§ WORK REQUIRED
Lines after the one containing "r2SCAN predicts that jadarite" are to be omitted; print exactly each line from the start of the records up to and including it.

_ _ _ _ _ _ _

With PET-OMAD-S (machine-learned potential), we obtain for ZnBe3RbPAs2 [No. 25] an average volume per atom of 17.9 Å³/atom.

With SevenNet-0 (machine-learned potential), we obtain for Ga2Al2P3As [No. 156] an average volume per atom of 21.5 Å³/atom.

Calculations on W3Ag [Immm] with PET-OMat-S (machine-learned potential) yield an average volume per atom of 16.5 Å³/atom.

Calculations on ZrVPb [I4/mmm] with SOGGA11 yield an average volume per atom of 21.1 Å³/atom.

With HSE06, we obtain for TlCs3F4 [No. 160] ((0001) biaxial strain, ε = -1%) an average volume per atom of 27.1 Å³/atom.

In experiments on GaNbO4 (C2), the volume is 12.59 Å³/atom (diffraction). Calculations on gallium niobate [No. 216] with SevenNet-0 (machine-learned potential) yield an average volume per atom of 26.0 Å³/atom.

With HISS, we obtain for Be2Li3NaTe2S2 [No. 8] an average volume per atom of 19.4 Å³/atom.

With r2SCAN, we obtain for Hg2Zn3CdS5Se [No. 8] an average volume per atom of 23.0 Å³/atom.

Calculations on InHf3N [No. 221] with PBEsol yield an average volume per atom of 17.3 Å³/atom.

Calculations on CSi3 [No. 187] with PBEsol yield an average volume per atom of 14.5 Å³/atom.

Calculations on CaBa [No. 194] with r²SCAN+SOC yield an average volume per atom of 52.7 Å³/atom.

Calculations on AlPd2Ta [No. 123] with r2SCAN yield an average volume per atom of 15.1 Å³/atom.

With r²SCAN-L, we obtain for Ga2AlMoSc2 [No. 12] an average volume per atom of 17.6 Å³/atom.

When unstrained CuAlO2 (P63/mmc) is measured, the volume is 9.99 Å³/atom (diffraction). With r2SCAN, we obtain for 2H delafossite cuprous aluminate ((11-20) biaxial strain, ε = +2%) an average volume per atom of 10.2 Å³/atom.

Calculations on Zn3MgS4 [No. 38] with PBEsol yield an average volume per atom of 20.0 Å³/atom.

With PET-OMAD-S (machine-learned potential), we obtain for PtLaSb [No. 216] an average volume per atom of 26.0 Å³/atom.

Computed values

r2SCAN gives BaFeSi4O10 (space group P4/ncc) a cohesive energy (E_c) of 6.22 eV per atom.

r2SCAN predicts that jadarite (LiNaHSiB3O8) has a cohesive energy (E_c) of 5.88 eV per atom.

r2SCAN predicts that α-Sn2Pd has a cohesive energy (E_c) of 3.87 eV per atom.

r2SCAN predicts that bixbyite In2O3 (space group Ia-3) has a cohesive energy (E_c) of 4.51 eV per atom. When In2O3 (Ia-3) is measured, the cohesive energy is 4.4626 eV per atom (cubic, 0 K).

r2SCAN gives Cd4As2Br3 (space group #205) a cohesive energy (E_c) of 2.20 eV per atom.

RPA gives LiF (lithium fluoride) (geometry: r2SCAN) a cohesive energy (E_c) of 4.24 eV per atom. When it is measured, the cohesive energy is 204 kcal/mol (six-coordinate structure).

r²SCAN+rVV10 predicts that BaMnF4 (barium manganese fluoride) (space group #36) has a cohesive energy (E_c) of 5.12 eV per atom.

r2SCAN predicts that Li2SiO3 (lithium metasilicate) (space group #36) has a cohesive energy (E_c) of 5.44 eV per atom.

AFQMC predicts that rutile zinc fluoride (geometry: r2SCAN) has a cohesive energy (E_c) of 3.65 eV per atom. In the lab, it shows a cohesive energy of 244.8 kcal/mol.

r2SCAN predicts that Rh2VSn (space group I4/mmm) has a cohesive energy (E_c) of 5.16 eV per atom.

AFQMC gives tetragonal potassium bifluoride (geometry: r2SCAN) a cohesive energy (E_c) of 3.66 eV per atom.

r2SCAN gives C14 Mn2Hf (space group #194) a cohesive energy (E_c) of 4.46 eV per atom.

r2SCAN gives KBO2 (potassium metaborate) (space group #167) a cohesive energy (E_c) of 5.63 eV per atom.

r2SCAN predicts that PdTe2 (space group P-3m1) has a cohesive energy (E_c) of 3.22 eV per atom.

r²SCAN+rVV10 gives Y5Si3 (space group #193) a cohesive energy (E_c) of 5.32 eV per atom.

RPA predicts that β-germanium nitride (space group #176) (geometry: r2SCAN) has a cohesive energy (E_c) of 4.52 eV per atom.

r2SCAN predicts that langasite-type STGS has a cohesive energy (E_c) of 6.01 eV per atom.

r2SCAN gives BaFe12O19 (barium hexaferrite) (space group #194) a cohesive energy (E_c) of 5.29 eV per atom.

diffusion Monte Carlo gives rhombohedral SbI3 (space group R-3) (on the r2SCAN+rVV10 structure) a cohesive energy (E_c) of 1.96 eV per atom. As measured, it has a cohesive energy of 1.73 eV per atom (heats of formation).

r2SCAN predicts that ZrCuCsS3 (space group #63) has a cohesive energy (E_c) of 4.69 eV per atom.

AFQMC gives BeSO4 (beryllium sulfate) (space group #82) (geometry: r2SCAN) a cohesive energy (E_c) of 4.92 eV per atom.

RPA gives ZrCl4 (space group P2/c) (on the r2SCAN+rVV10 structure) a cohesive energy (E_c) of 4.11 eV per atom. As measured, it has a cohesive energy of 4.28 eV per atom (heats of formation).

r2SCAN predicts that Ni (nickel) has a cohesive energy (E_c) of 4.65 eV per atom. When Ni (Fm-3m) is measured, the cohesive energy is 4.44 eV per atom (fcc).

r2SCAN gives spinel zinc cobaltite a cohesive energy (E_c) of 4.65 eV per atom.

First-principles data

## scandium-doped wurtzite GaN (33.3% of cation sites), (0001) film at -1% biaxial strain, one quasi-random Ga32Sc16N48 cell
r2SCAN+rVV10 results
remark: not checked against measurements
piezoelectrically stiffened longitudinal sound velocity along the c axis: 7.31 km s⁻¹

_ _ _ _ _ _ _

§ SOLUTION
With PET-OMAD-S (machine-learned potential), we obtain for ZnBe3RbPAs2 [No. 25] an average volume per atom of 17.9 Å³/atom.

With SevenNet-0 (machine-learned potential), we obtain for Ga2Al2P3As [No. 156] an average volume per atom of 21.5 Å³/atom.

Calculations on W3Ag [Immm] with PET-OMat-S (machine-learned potential) yield an average volume per atom of 16.5 Å³/atom.

Calculations on ZrVPb [I4/mmm] with SOGGA11 yield an average volume per atom of 21.1 Å³/atom.

With HSE06, we obtain for TlCs3F4 [No. 160] ((0001) biaxial strain, ε = -1%) an average volume per atom of 27.1 Å³/atom.

In experiments on GaNbO4 (C2), the volume is 12.59 Å³/atom (diffraction). Calculations on gallium niobate [No. 216] with SevenNet-0 (machine-learned potential) yield an average volume per atom of 26.0 Å³/atom.

With HISS, we obtain for Be2Li3NaTe2S2 [No. 8] an average volume per atom of 19.4 Å³/atom.

With r2SCAN, we obtain for Hg2Zn3CdS5Se [No. 8] an average volume per atom of 23.0 Å³/atom.

Calculations on InHf3N [No. 221] with PBEsol yield an average volume per atom of 17.3 Å³/atom.

Calculations on CSi3 [No. 187] with PBEsol yield an average volume per atom of 14.5 Å³/atom.

Calculations on CaBa [No. 194] with r²SCAN+SOC yield an average volume per atom of 52.7 Å³/atom.

Calculations on AlPd2Ta [No. 123] with r2SCAN yield an average volume per atom of 15.1 Å³/atom.

With r²SCAN-L, we obtain for Ga2AlMoSc2 [No. 12] an average volume per atom of 17.6 Å³/atom.

When unstrained CuAlO2 (P63/mmc) is measured, the volume is 9.99 Å³/atom (diffraction). With r2SCAN, we obtain for 2H delafossite cuprous aluminate ((11-20) biaxial strain, ε = +2%) an average volume per atom of 10.2 Å³/atom.

Calculations on Zn3MgS4 [No. 38] with PBEsol yield an average volume per atom of 20.0 Å³/atom.

With PET-OMAD-S (machine-learned potential), we obtain for PtLaSb [No. 216] an average volume per atom of 26.0 Å³/atom.

Computed values

r2SCAN gives BaFeSi4O10 (space group P4/ncc) a cohesive energy (E_c) of 6.22 eV per atom.

r2SCAN predicts that jadarite (LiNaHSiB3O8) has a cohesive energy (E_c) of 5.88 eV per atom.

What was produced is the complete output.